I expected track 3 to assuage some of these concerns; instead, it merely added to them. Master of Puppets, remember, was one of the songs that I was already familiar with, but the S&M version is ruined by a bad case of Robbie Williams Syndrome. You've all seen it happen: the band is playing a song that everybody knows, and so the singer shouts something like 'you know the words!' and stops singing for a few bars, allowing the fans to take lead vocals instead.

This is great fun when you're actually there, but since the lead singer is always infinitely more mic'd-up than his audience are, it doesn't translate very well to live recordings. What we end up with - on Master of Puppets, at least - could just as easily have been caused by a technical issue; the crowd aren't quite loud enough to be heard over the HEAVY METAL BAND and the JILLION-PIECE ORCHESTRA, so it just sounds like James Hetfield's microphone is cutting out, leaving embarrassing gaps in the song.

Not the strongest of starts for S&M, then, but here's the good news: it gets better. Much better, in fact; the songs become significantly more enjoyable post-Puppets, with Fuel the frantic highlight of the first disc.

However, the second disc is where everything really comes together. Where some of the stuff on disc 1 feels a little filler-y, disc 2 is just hit after hit after hit. Allow me to walk you through it:

  1. Nothing Else Matters, which I understand is Metallica's big lighters-in-the-air moment. Big, broody, and far slower-burning than most of the tracks on S&M, it's a great way to open the second half.
  2. Until it Sleeps, one of my favourite tracks from either disc. It just build and builds and builds and it's really dramatic and that's before you factor in the orchestra.
  3. For Whom the Bell Tolls, another of my old friends. The triplet guitar line that leads into the verse sounds even better than I remember, and even another bout of Robbie Williams Syndrome fails to extinguish the magic (possibly because the fans had found their collective voice by this point).
  4. -Human, one of the two songs composed specifically for this album (the other, No Leaf Clover, is another of disc 1's high points). The orchestra get a big moment in the spotlight here, and they certainly don't waste it.
  5. Wherever I May Roam, a nice stompy headbanger and a great example of why I much prefer disc 2. Compared to the lion's share of disc 1, it all sounds a little less manic and a bit more controlled, allowing for a far more epic, widescreen use of the symphony.
  6. Outlaw Torn, which is another contender for my favourite track of the album. It's 10 minutes long, too, so it's good value for money. 
And then, just when you think the album has crested, you get the big trio of blockbusters: Sad But True, One, and Enter Sandman. In spite of my issues with the first few tracks, that gig in San Francisco may actually have had the perfect setlist - it just gets better and better and better.

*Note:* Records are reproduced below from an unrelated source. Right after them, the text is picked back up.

- rhombohedral LaScNi₂ (space group #166): r²SCAN magnitude of the Sc quadrupole coupling constant 33.9 MHz, highest nuclear quadrupole resonance frequency of scandium 7.26 MHz, V_zz(Ni) 1.90 ×10²¹ V/m², EFG asymmetry (Ni) 0.00, magnitude of the Ni quadrupole coupling constant 7.43 MHz, highest nuclear quadrupole resonance frequency of nickel 3.72 MHz
- orthorhombic CeNi₄Al (space group #65): r²SCAN interband part of Im ε(ω) at a photon energy of 0.5 eV 83, interband part of Im ε(ω) at a photon energy of 0.75 eV 60, interband part of Im ε(ω) at a photon energy of 1 eV 55, interband part of Im ε(ω) at a photon energy of 1.25 eV 47, interband part of Im ε(ω) at a photon energy of 1.5 eV 34, interband part of Im ε(ω) at a photon energy of 2 eV 21
- monoclinic Cu₂Zn₇Ga₂ (space group #12): r²SCAN lightness in the CIE L*a*b* color space 91, redness (a*) -1, colour coordinate b* -2, C* 2
- monoclinic Ba₂Ni₂Sn₂N (space group #12): r²SCAN minimum nickel–nitrogen bond distance d_min 1.73 angstrom, minimum nickel–tin bond distance d_min 2.58 angstrom, minimum barium–nitrogen bond distance d_min 2.90 angstrom
- monoclinic RbAuZrS₃ (space group #11): r²SCAN+rVV10 shifted to the HSE06 gap refractive index at 589 nm for light polarized along b 2.65, refractive index at 589 nm in a direction 42° from the a axis 2.81, index of refraction at 589 nm for light polarized 21° from the c-axis 2.90
- tetragonal Sc₂MgPd (space group #123): r²SCAN optical absorption per unit volume of a small spherical particle in water between 400 and 700 nm 25 μm²/μm³, optical absorption per unit volume of a small spherical particle in water between 700 and 1350 nm 7.0 μm²/μm³
- monoclinic Cs₂PaNp₂S₆ (space group #12): r²SCAN+rVV10 shifted to the HSE06 gap refractive index n (λ → ∞) 2.25, electronic contribution to the dielectric constant 5.06, real part of the complex refractive index at 589 nm 2.48, birefringence Δn at long wavelengths 0.347, optical anisotropy Δn (589 nm) 0.746, threshold energy for direct absorption of 1 per micrometer 1.95 eV
- tetragonal LaMg₂Ag₃ (space group #123): r²SCAN interband part of Im ε(ω) at a photon energy of 0.5 eV 88, interband part of Im ε(ω) at a photon energy of 0.75 eV 63, interband part of Im ε(ω) at a photon energy of 1 eV 39, interband part of Im ε(ω) at a photon energy of 1.25 eV 19, interband part of Im ε(ω) at a photon energy of 1.5 eV 17, interband part of Im ε(ω) at a photon energy of 2 eV 15
- triclinic Li₂AgPtCl₈ (space group #2): r²SCAN per-atom electron population of the occupied Ag(4d) states 9.6, VBM-referenced center of mass of the occupied Ag 4d partial DOS -3.24 eV, per-atom electron population of the occupied Pt(5d) states 8.0, VBM-referenced center of mass of the occupied Pt 5d partial DOS -4.34 eV, per-atom electron population of the occupied Cl(3p) states 5.4, VBM-referenced center of mass of the occupied Cl 3p partial DOS -2.61 eV
- 2H-gallium(III) antimonide: r²SCAN r2SCAN-calculated gap in the absence of spin-orbit effects 0.45 eV; vs experiment: GaSb (P63mc): band gap 0.84 eV (nanostructure, monochromated valence EELS onset)
- hexagonal Ca₃AuAl₃Sn₂ (space group #189): r²SCAN V_zz(Ca) -0.89 ×10²¹ V/m², EFG asymmetry (Ca) 0.09, magnitude of the Ca quadrupole coupling constant 0.883 MHz, highest nuclear quadrupole resonance frequency of calcium 0.189 MHz, V_zz(Al) -1.09 ×10²¹ V/m², EFG asymmetry (Al) 0.21
- tetragonal Hf₄RuCu (space group #123): r²SCAN bulk modulus B_0 141 GPa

So yes, I do like S&M, and I agree with JR - everybody should hear this, metal fan or no, just for its sheer size and scope and audacity***. Oh, and if you're like me and you never got 'round to buying a Metallica CD, S&M doubles as a handy Greatest Hits package.

*That's certainly why I never much bothered with The Beatles.

**I returned this favour by purchasing a copy of Mansun's seminal Attack of the Grey Lantern and giving this to JR. He's promised to review it on his blog, Curios Mundane; I'll probably post a link to said review if and when it materialises.

***Why don't more bands do gigs with orchestras? Oh, that's right - because it would require a fuck-tonne of organisation and rehearsal. Not to mention the fact that somebody had to sit down and write full orchestral accompaniments to 17 Metallica songs, some of which are nearly ten minutes in length - I wonder how long that took?